So, let
e = end per inch in warp (epi)
i = width of section in inches
s = number of spools required
k = yards of cloth to be woven (k includes loom [but not cutting] waste)
w = width in reed in inches
c = cut waste per section
y = yards of warp on each spool
Thus e x i = s spools will be required.
Each of the s spools must be would with
y = (w/i) x k + (c x [w/i]) yards.

An example:
Want to weave k = 25 yards (including loom waste) of cloth at e = 30 epi, with w = 20 inches wide in the reed.
With a i = 1" sectional beam, will need s = 30 spools each with 20/1 x 25 + (1/2 x 20/1) = y = 510 yards/spool.
With an i = 2" sectional beam, will need s = 60 spools, each with 20/2 x 25 + (1/2 x 20/2) = y = 255 yards per spool.

Note that as a check, the total number of yards (s x y) is the same.  A further check is to calculate e x k x w which is the total length of warp required excluding cutting waste.

In the example, this is 30 x 25 x 20 = 15,000 yards.  This is to be compared to s x y, which for the examples is 30 x 510 = 60 x 255 = 15,300 yards.  The 300 yard difference is the cutting waste allowance.

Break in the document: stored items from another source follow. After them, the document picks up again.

Computed values

## ordered Ba1.5Sr0.5CaWO6 in P1
r2SCAN meta-GGA results
formation enthalpy: -3.06 eV per atom

## Na2CaNiF6 in P21/c
r²SCAN+U shifted to the HSE06 gap results
n(0): 1.43
high-frequency dielectric constant: 2.04
n(589 nm): 1.44
optical anisotropy Δn in the long-wavelength limit: 0.003
optical anisotropy Δn (589 nm): 0.003
Abbe number (νd): 86

## Cu2CoSnSe4 in I-4
r2SCAN meta-GGA results
Co-site Vzz: -0.84 ×10²¹ V/m²
EFG asymmetry parameter η at the Co site: 0.07
absolute value of the nuclear quadrupole coupling constant of cobalt: 8.57 MHz
highest pure quadrupole resonance frequency of cobalt: 1.84 MHz
Sn-site Vzz: -0.60 ×10²¹ V/m²
EFG asymmetry parameter η at the Sn site: 0.10

## YIr2B2 in Fddd
r2SCAN meta-GGA results
unscreened Drude plasma energy: 4.19 eV
minimum unscreened ħω_p over polarizations: 3.45 eV
lowest bulk plasmon energy: 17.38 eV
fraction of incident sunlight absorbed by an opaque specimen: 52 %
T_lum (film thickness 10 nm): 37 %
width of the energy range where the principal components of Re ε differ in sign: 0.00 eV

DFT results

Crystal; Symmetry; Functional; Largest lasting moment of a d shell in the paramagnet [μB]; Largest instantaneous moment of a d shell [μB]
magnesium telluromolybdate; No. 149; PBEsol+DMFT; 0.000; 1.587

We deliberately make the cutting waste allowance quite generous, since there is little more frustrating than winding on 19 sections and discovering that you are two yards short on the 20th one.  After all, 300 out of 15,000 is only 2%.
These calculations also point out why it is less trouble (and requires a smaller spool rack) to use one inch rather than two inch sections.